According to the article on attorney misconduct and the rule of law, what was the dual-state theory originally used to describe?

● **Source text**
- - - -

Some types of attorney misconduct in and through our public courts undermine the rule of law. Photo Courtesy Engage Projects Gallery Chicago.

Abstract

The Rule of Law is fundamentally compromised and harmed when attorneys engage in misconduct in and through the courts — particularly when that misconduct exploits vulnerable litigants or manipulates legal procedures for strategic improper gain. This article argues that such conduct creates a de facto dual-state legal system, one in which ethical parties operate under the proper constraints of fairness and legality, while unethical attorneys separately manipulate the process with impunity, out of the public eye. Drawing on the concept of the dual-state theory — originally used to describe authoritarian regimes that maintain a public-facing legal system while secretly deploying a separate system against disfavored individuals — the analysis in this article argues and begins to demonstrate how similar dynamics can emerge within ostensibly ethical and fair judicial systems. If courts fail to intervene when they are shown the facts of such misconduct, they enable a decay of the rule of law and are complicit in a parallel, dual-state legal order that governed not by the rule of law but by attorneys most willing to engage in misconduct. The Rule of Law, properly understood, is not preserved by mere formalism and mere recital as a platitude; rather, it requires active judicial action and resistance to internal corruption caused by attorney misconduct in and through the public courts. Without action by the courts themselves, attorney misconduct causes all conceptions of the Rule of Law to collapse into a façade — offered to some, denied to others, all with the pretense that it exists, when in fact the attorney misconduct has caused it to start to rot from the inside.

I. What Is the Rule of Law?

To understand how attorney misconduct in courts undermines the rule of law, we must first define the concept in its “normal” or widely accepted sense.

A. Core Elements of the Rule of Law

Most conceptions include:

  1. Legality: Government and private actors are bound by and act in accordance with publicly promulgated laws.
  2. Equality Before the Law: All persons are treated equally by the legal system.
  3. Access to Justice: Individuals must have recourse to impartial courts.
  4. Independent Judiciary: Courts must be fair, neutral, and not influenced by external pressures.
  5. Procedural Fairness: Legal proceedings must be conducted transparently and by rules that guarantee due process.
  6. Accountability: Violations of law must be subject to remedies and enforcement.

II. The Role of Lawyers in the Rule of Law

Lawyers serve as the interface between individuals and the legal system. Their fidelity to the rule of law in all its meanings — and their fidelity to ethical constraints — is essential to an overall meaning of the rule of law.

A. Lawyers as Officers of the Court

  • Lawyers have a dual role: to advocate for their clients and to uphold the administration of justice.
  • Courts rely on lawyers to present facts truthfully, argue lawfully, and respect judicial processes.

B. Gatekeeping and Integrity

  • Lawyers often control access to litigation and judicial resources.

- - - -

● **Dataset entries**
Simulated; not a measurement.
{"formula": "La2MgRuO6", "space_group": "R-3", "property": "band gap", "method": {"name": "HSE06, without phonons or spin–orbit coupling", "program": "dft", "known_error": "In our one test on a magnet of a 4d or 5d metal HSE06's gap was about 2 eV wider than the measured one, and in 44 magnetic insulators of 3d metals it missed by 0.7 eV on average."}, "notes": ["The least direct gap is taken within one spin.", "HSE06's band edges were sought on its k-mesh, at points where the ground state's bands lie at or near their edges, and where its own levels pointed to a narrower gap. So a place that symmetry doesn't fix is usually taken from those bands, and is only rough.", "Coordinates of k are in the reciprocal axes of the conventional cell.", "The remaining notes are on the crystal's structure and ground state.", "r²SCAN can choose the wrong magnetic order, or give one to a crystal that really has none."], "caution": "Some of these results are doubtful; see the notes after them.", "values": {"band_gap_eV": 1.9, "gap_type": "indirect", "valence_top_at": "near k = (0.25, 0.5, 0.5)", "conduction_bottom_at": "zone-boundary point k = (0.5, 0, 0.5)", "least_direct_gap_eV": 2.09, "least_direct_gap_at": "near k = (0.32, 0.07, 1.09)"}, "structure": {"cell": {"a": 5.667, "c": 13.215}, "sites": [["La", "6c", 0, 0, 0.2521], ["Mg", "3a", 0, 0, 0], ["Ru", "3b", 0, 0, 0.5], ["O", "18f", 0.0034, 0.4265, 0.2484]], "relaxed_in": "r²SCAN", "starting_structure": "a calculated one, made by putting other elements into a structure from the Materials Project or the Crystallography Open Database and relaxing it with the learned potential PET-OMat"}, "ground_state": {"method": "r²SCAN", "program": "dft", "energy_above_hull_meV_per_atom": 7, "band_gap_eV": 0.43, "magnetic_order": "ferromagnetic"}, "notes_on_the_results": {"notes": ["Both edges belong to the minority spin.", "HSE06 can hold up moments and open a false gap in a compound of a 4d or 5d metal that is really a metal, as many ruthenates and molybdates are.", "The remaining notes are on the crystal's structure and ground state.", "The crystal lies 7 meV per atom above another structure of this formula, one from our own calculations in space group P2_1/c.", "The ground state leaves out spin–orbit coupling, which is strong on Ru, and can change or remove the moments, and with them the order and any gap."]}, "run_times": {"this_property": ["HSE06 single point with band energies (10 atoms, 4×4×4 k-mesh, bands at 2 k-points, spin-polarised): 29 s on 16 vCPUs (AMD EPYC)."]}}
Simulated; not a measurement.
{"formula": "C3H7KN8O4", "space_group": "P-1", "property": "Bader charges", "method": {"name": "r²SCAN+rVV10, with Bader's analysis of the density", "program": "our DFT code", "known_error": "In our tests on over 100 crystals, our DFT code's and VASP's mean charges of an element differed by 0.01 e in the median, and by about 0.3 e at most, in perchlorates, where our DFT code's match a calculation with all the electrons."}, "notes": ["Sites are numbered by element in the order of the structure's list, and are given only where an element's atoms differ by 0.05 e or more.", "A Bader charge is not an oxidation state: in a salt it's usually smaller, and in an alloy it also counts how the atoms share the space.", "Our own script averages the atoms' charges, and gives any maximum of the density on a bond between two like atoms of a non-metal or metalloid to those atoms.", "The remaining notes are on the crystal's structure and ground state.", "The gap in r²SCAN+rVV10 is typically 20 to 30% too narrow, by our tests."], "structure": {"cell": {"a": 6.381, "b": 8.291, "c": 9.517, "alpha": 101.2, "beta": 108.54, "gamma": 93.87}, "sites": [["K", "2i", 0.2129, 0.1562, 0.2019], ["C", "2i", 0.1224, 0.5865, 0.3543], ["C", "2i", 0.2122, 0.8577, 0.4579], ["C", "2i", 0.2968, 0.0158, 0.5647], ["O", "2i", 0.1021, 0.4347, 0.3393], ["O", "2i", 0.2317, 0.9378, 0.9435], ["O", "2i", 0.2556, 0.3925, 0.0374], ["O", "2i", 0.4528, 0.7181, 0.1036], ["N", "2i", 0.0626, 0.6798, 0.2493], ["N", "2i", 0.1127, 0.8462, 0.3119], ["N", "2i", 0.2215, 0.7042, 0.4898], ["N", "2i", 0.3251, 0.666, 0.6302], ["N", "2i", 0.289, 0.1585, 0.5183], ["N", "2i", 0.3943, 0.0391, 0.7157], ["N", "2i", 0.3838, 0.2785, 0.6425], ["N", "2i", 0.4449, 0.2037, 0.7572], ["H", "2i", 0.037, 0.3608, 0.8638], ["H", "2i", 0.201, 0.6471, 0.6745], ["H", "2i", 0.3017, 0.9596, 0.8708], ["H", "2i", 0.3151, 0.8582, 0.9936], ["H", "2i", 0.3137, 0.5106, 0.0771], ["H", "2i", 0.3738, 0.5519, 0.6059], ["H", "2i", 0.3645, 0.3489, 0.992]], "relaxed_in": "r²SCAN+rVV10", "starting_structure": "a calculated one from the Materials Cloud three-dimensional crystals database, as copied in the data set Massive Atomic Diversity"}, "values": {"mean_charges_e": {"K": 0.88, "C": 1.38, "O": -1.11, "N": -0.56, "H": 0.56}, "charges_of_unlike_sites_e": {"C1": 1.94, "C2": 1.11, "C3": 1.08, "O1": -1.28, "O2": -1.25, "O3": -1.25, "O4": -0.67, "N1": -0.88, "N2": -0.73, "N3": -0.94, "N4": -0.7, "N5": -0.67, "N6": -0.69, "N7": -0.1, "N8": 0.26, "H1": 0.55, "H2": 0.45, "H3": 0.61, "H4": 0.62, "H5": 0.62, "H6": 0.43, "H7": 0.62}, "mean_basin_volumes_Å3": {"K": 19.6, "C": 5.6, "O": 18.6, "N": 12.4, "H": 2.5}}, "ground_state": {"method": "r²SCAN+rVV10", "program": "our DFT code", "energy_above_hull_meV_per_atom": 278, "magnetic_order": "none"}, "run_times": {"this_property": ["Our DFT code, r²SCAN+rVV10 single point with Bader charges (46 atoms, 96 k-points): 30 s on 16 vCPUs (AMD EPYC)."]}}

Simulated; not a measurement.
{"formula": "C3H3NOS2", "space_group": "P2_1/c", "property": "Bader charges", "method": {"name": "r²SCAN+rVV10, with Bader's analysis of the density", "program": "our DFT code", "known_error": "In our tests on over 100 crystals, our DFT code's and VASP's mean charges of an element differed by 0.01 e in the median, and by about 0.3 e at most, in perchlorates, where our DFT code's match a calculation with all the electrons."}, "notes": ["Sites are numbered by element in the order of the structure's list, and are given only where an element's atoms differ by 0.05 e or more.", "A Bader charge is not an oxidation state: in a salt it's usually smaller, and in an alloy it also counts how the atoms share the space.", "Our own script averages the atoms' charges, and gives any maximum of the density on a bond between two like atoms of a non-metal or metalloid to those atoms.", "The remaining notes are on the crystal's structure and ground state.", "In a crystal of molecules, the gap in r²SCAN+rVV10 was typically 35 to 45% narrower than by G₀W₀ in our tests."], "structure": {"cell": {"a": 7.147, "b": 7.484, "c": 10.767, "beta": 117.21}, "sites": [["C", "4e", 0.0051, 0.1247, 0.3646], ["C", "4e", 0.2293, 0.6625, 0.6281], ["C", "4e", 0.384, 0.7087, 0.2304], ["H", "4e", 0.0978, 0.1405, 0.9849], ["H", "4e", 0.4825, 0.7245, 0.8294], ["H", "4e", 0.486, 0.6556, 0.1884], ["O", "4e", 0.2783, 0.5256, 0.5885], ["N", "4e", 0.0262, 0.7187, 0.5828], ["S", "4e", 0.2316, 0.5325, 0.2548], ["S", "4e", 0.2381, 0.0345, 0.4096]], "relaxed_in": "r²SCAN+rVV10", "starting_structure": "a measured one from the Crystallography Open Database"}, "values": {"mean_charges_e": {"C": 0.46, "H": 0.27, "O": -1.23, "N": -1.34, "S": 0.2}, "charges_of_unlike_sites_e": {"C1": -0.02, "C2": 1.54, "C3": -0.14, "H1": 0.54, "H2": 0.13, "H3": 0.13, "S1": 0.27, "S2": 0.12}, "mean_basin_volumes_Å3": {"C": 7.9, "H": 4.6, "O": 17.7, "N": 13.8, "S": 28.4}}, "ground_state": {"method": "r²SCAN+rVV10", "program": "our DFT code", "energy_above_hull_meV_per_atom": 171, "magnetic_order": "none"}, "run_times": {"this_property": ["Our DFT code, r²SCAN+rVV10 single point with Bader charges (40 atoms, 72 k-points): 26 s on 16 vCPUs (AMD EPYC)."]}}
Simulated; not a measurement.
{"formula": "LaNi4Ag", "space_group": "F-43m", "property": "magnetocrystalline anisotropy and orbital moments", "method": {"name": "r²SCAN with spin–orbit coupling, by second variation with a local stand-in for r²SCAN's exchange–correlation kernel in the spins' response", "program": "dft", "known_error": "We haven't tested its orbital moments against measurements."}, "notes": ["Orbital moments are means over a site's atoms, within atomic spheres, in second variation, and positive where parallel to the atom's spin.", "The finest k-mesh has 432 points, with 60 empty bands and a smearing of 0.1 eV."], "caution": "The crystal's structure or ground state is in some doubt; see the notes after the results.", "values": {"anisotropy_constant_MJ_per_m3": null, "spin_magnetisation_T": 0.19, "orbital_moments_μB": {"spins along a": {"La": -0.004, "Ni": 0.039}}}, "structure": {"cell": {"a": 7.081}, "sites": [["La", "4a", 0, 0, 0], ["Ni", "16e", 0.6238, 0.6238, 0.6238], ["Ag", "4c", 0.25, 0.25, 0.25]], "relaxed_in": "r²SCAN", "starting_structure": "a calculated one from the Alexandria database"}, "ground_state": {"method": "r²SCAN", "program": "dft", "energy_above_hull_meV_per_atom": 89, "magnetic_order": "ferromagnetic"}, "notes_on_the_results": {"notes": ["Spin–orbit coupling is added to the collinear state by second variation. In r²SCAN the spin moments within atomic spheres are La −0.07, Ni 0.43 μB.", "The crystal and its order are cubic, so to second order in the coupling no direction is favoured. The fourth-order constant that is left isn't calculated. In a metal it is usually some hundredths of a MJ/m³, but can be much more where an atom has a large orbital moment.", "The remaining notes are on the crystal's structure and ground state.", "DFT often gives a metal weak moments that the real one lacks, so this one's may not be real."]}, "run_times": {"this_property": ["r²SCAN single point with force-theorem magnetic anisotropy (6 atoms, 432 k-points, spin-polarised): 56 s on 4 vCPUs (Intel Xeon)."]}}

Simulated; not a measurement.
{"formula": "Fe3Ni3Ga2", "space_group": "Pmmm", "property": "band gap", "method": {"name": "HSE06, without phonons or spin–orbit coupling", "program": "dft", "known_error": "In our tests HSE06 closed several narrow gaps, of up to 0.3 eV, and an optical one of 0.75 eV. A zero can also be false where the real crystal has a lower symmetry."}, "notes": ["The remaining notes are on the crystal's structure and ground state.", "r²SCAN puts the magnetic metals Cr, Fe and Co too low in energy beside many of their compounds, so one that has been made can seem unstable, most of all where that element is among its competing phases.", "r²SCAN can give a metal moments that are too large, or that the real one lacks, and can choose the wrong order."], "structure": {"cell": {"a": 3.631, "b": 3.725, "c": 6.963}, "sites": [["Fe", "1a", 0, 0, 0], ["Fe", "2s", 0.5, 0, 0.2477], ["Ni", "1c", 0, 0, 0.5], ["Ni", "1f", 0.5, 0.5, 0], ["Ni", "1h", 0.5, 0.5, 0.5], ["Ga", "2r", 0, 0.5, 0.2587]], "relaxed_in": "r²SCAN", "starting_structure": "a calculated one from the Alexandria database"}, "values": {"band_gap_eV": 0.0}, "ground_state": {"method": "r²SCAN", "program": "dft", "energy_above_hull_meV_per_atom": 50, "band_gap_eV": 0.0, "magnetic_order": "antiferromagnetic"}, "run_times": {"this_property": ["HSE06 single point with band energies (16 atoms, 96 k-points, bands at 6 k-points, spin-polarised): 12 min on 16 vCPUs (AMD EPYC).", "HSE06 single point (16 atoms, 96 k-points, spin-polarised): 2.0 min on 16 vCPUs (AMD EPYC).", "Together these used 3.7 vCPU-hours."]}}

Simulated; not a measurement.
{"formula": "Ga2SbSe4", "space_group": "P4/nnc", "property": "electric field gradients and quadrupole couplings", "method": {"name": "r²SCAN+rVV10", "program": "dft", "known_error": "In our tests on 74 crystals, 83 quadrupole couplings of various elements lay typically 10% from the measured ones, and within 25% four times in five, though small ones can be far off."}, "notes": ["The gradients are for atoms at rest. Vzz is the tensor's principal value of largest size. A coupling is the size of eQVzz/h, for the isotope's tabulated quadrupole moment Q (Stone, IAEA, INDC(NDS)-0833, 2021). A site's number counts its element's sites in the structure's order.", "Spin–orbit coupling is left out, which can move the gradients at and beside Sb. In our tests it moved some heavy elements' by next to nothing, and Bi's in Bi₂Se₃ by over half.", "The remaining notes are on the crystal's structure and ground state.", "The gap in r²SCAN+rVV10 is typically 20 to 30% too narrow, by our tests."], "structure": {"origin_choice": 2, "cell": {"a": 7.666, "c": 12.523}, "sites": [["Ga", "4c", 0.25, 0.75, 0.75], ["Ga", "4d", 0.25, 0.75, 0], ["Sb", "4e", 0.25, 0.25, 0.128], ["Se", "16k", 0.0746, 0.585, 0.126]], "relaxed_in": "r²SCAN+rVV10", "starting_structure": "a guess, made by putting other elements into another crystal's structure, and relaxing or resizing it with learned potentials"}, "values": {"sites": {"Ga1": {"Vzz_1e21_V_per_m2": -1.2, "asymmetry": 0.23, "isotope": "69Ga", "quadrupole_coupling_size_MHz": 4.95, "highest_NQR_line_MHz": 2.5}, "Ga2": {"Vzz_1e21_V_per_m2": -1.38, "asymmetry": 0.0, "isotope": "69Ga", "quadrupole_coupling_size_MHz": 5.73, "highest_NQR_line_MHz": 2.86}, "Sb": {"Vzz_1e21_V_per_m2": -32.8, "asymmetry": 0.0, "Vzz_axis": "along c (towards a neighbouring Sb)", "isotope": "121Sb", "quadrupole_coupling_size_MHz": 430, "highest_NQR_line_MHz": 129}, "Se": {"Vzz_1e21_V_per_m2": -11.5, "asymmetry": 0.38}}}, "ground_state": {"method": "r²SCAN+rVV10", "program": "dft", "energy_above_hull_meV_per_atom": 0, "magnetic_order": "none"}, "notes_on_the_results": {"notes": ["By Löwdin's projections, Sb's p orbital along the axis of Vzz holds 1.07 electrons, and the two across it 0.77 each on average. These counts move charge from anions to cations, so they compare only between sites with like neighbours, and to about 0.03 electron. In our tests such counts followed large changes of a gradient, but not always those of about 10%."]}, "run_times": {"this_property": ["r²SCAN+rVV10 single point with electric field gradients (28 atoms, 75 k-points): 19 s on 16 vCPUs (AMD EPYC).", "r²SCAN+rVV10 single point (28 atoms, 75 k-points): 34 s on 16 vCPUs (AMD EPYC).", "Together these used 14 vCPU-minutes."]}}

- - - -

● **Exercise result**
Authoritarian regimes that maintain a public-facing legal system while secretly deploying a separate system against disfavored individuals.